#### [DOCUMENT EXTRACT]
If I were to create videos I would make them on either peertube or Odysee. I wasn't really aware of either platform other than vague whispers of them until recently, and I find it difficult to gauge the community sentiment on which of these platforms would be suitable for finding interesting content as well as posting it, hence this post.
Yeah, YouTube's value is not so much the content creators but that its the go to place for the average person to upload something.
So if you need a tutorial on something like fixing something at home or finding an item in a game someone who hasnt uploaded since then can be the one who provided value.
And that's the part that's difficult to replace. Youtube is like a wikipedia video resource.
Personally I feel that YouTube's data centers need to be a public resource. Nationalize them, pay out Google appropriately for their value, and then turn it into public property. YouTube can remain just the way they are and will undoubtedly retain market share because they're recognizable and everyone already has a YT account, but other people can spin up their own video front-end services to compete, while drawing from the same leviathan-sized backend data store which would now be publically owned.
There is just too much general knowledge available through YouTube for me to say it's a good idea to let it all rot behind a corporate firewall. I would love to force YouTube to shut down to then in turn force the availability of third party options. But if we shut it down without a plan to recover their server data then we've just lost a massive international educational platform. Just think of how many people you know personally who learned to fix their car or write code via YouTube University, then expand that to encompass the entire internet-connected world.
I don't think there's a chance in hell this would ever happen, because Google would never open its datacenter to become a public resource no matter how many infinites of dollars you paid them to do so, and the American government (where Google is based) would never legally force them to do so. But I really don't see any other viable path forward to dethrone YouTube and de-monopolize the video sharing industry.

#### [PROBLEM DESCRIPTION]
Do these three statements agree with the discussion of video platforms? Reply yes or no to each, and quote the deciding words.
1. The person considering making videos had long been well acquainted with both peertube and Odysee.
2. One proposal is that Google be paid when the data centers are nationalized.
3. The American government is expected to legally force Google to open its datacenter.

#### [SUPPLIED ENTRIES]
Relaxed structures: ScAuIn

Films of ScAuIn with (10-10) faces were cut to different thicknesses. Each has the bulk's composition, and bare surfaces. Indices refer to the conventional cell of the ordered crystal (P-62m). The in-plane lattice was held at the bulk's, and all atoms relaxed.

The (10-10) surface of ScAuIn (P-62m), 4.4 Å film, relaxed in r2SCAN:
6
Lattice="7.6408 0 0 0 3.6317 0 0 0 15.955" pbc="T T F"
In 6.654 1.816 6.346
Au 3.794 1.816 6.936
Sc 1.46 0 7.447
Sc 5.28 0 8.508
Au 7.615 1.816 9.019
In 2.833 1.816 9.609

The (10-10) surface of ScAuIn (P-62m), 4.4 Å film, relaxed in PBEsol:
6
Lattice="7.6054 0 0 0 3.5776 0 0 0 15.955" pbc="T T F"
In 6.615 1.789 6.342
Au 3.775 1.789 6.948
Sc 1.462 0 7.455
Sc 5.265 0 8.5
Au 7.578 1.789 9.007
In 2.812 1.789 9.613

The (10-10) surface of ScAuIn (P-62m), 11.0 Å film, relaxed in r2SCAN:
15
Lattice="7.6408 0 0 0 3.6317 0 0 0 22.5413" pbc="T T F"
In 6.706 1.816 6.25
Au 3.94 1.816 6.964
Sc 1.418 0 7.277
Sc 5.364 0 8.59
Au 7.585 1.816 9.062
In 2.7 1.816 9.49
Sc 0.73 0 11.271
Au 3.809 0 11.271
In 5.876 1.816 11.271
In 2.7 1.816 13.052
Au 7.585 1.816 13.479
Sc 5.364 0 13.951
Sc 1.418 0 15.264
Au 3.94 1.816 15.577
In 6.706 1.816 16.291

The (10-10) surface of ScAuIn (P-62m), 11.0 Å film, relaxed in PBEsol:
15
Lattice="7.6054 0 0 0 3.5776 0 0 0 22.5413" pbc="T T F"
In 6.667 1.789 6.291
Au 3.903 1.789 6.973
Sc 1.439 0 7.289
Sc 5.318 0 8.61
Au 7.555 1.789 9.065
In 2.686 1.789 9.495
Sc 0.736 0 11.271
Au 3.796 0 11.271
In 5.866 1.789 11.271
In 2.686 1.789 13.046
Au 7.555 1.789 13.476
Sc 5.318 0 13.931
Sc 1.439 0 15.252
Au 3.903 1.789 15.568
In 6.667 1.789 16.25

The (10-10) surface of ScAuIn (P-62m), 17.6 Å film, relaxed in r2SCAN:
24
Lattice="7.6408 0 0 0 3.6317 0 0 0 29.1275" pbc="T T F"
In 6.717 1.816 6.252
Au 3.973 1.816 6.968
Sc 1.399 0 7.273
Sc 5.406 0 8.581
Au 7.594 1.816 9.085
In 2.7 1.816 9.453
Au 3.813 0 11.22
Sc 0.761 0 11.288
In 5.891 1.816 11.276
In 2.752 1.816 13.045
Au 7.623 1.816 13.489
Sc 5.303 0 13.866
Sc 1.482 0 15.261
Au 3.803 1.816 15.638
In 6.572 1.816 16.083
Sc 4.582 0 17.84
Au 7.634 0 17.908
In 2.071 1.816 17.851
In 6.52 1.816 19.674
Au 3.774 1.816 20.043
Sc 1.585 0 20.546
Sc 5.219 0 21.854
Au 0.152 1.816 22.16
In 2.897 1.816 22.876

The (10-10) surface of ScAuIn (P-62m), 17.6 Å film, relaxed in PBEsol:
24
Lattice="7.6054 0 0 0 3.5776 0 0 0 29.1275" pbc="T T F"
In 6.682 1.789 6.306
Au 3.934 1.789 6.986
Sc 1.435 0 7.289
Sc 5.352 0 8.616
Au 7.568 1.789 9.093
In 2.695 1.789 9.474
Sc 0.766 0 11.29
Au 3.795 0 11.251
In 5.876 1.789 11.281
In 2.727 1.789 13.066
Au 7.582 1.789 13.487
Sc 5.272 0 13.865
Sc 1.469 0 15.263
Au 3.779 1.789 15.641
In 6.53 1.789 16.061
Sc 4.568 0 17.838
In 2.073 1.789 17.847
Au 7.598 0 17.876
In 6.498 1.789 19.653
Au 3.765 1.789 20.035
Sc 1.549 0 20.511
Sc 5.237 0 21.839
Au 0.131 1.789 22.141
In 2.88 1.789 22.822

Relaxed crystal structures

NiSi (P213), relaxed in PBEsol:
{"group": "P2_13", "cell": {"a": 4.468}, "sites": [["Ni", "4a", 0.1011, 0.1011, 0.1011], ["Si", "4a", 0.4036, 0.4036, 0.4036]]}

Relaxed structures: AlBN2

Biaxial strain was applied to AlBN2 in the (0001) plane. Positive strain is tensile. Indices refer to the conventional cell of the ordered crystal (P3m1). The atoms and the rest of the lattice relaxed, so that the only stress is the imposed one.

AlBN2 (P3m1), relaxed in PBEsol (VASP):
{"group": "P3m1", "cell": {"a": 2.842, "c": 9.355}, "sites": [["Al", "1a", 0, 0, 0.9854], ["Al", "1b", "1/3", "2/3", 0.2639], ["B", "1a", 0, 0, 0.5219], ["B", "1b", "1/3", "2/3", 0.7445], ["N", "1a", 0, 0, 0.1837], ["N", "1a", 0, 0, 0.6875], ["N", "1b", "1/3", "2/3", 0.4663], ["N", "1b", "1/3", "2/3", 0.9068]]}

AlBN2 (P3m1), -1% biaxial strain in the (0001) plane, relaxed in PBEsol (VASP):
{"group": "P3m1", "cell": {"a": 2.813, "c": 9.383}, "sites": [["Al", "1a", 0, 0, 0.9859], ["Al", "1b", "1/3", "2/3", 0.2647], ["B", "1a", 0, 0, 0.522], ["B", "1b", "1/3", "2/3", 0.7442], ["N", "1a", 0, 0, 0.1833], ["N", "1a", 0, 0, 0.6873], ["N", "1b", "1/3", "2/3", 0.4664], ["N", "1b", "1/3", "2/3", 0.906]]}

AlBN2 (P3m1), -2% biaxial strain in the (0001) plane, relaxed in PBEsol (VASP):
{"group": "P3m1", "cell": {"a": 2.785, "c": 9.41}, "sites": [["Al", "1a", 0, 0, 0.9865], ["Al", "1b", "1/3", "2/3", 0.2655], ["B", "1a", 0, 0, 0.5222], ["B", "1b", "1/3", "2/3", 0.7439], ["N", "1a", 0, 0, 0.1829], ["N", "1a", 0, 0, 0.6871], ["N", "1b", "1/3", "2/3", 0.4666], ["N", "1b", "1/3", "2/3", 0.9053]]}

AlBN2 (P3m1), -3% biaxial strain in the (0001) plane, relaxed in PBEsol (VASP):
{"group": "P3m1", "cell": {"a": 2.756, "c": 9.438}, "sites": [["Al", "1a", 0, 0, 0.9871], ["Al", "1b", "1/3", "2/3", 0.2663], ["B", "1a", 0, 0, 0.5224], ["B", "1b", "1/3", "2/3", 0.7437], ["N", "1a", 0, 0, 0.1825], ["N", "1a", 0, 0, 0.6868], ["N", "1b", "1/3", "2/3", 0.4668], ["N", "1b", "1/3", "2/3", 0.9045]]}

AlBN2 (P3m1), -3% biaxial strain in the (0001) plane, other dimensions held, relaxed in PBEsol (VASP):
{"group": "P3m1", "cell": {"a": 2.756, "c": 9.355}, "sites": [["Al", "1a", 0, 0, 0.987], ["Al", "1b", "1/3", "2/3", 0.2662], ["B", "1a", 0, 0, 0.522], ["B", "1b", "1/3", "2/3", 0.7436], ["N", "1a", 0, 0, 0.1828], ["N", "1a", 0, 0, 0.6869], ["N", "1b", "1/3", "2/3", 0.4667], ["N", "1b", "1/3", "2/3", 0.9049]]}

#### [REPLY]
1. No: "I wasn't really aware of either platform other than vague whispers of them until recently"
2. Yes: "Nationalize them, pay out Google appropriately for their value"
3. No: "the American government (where Google is based) would never legally force them to do so"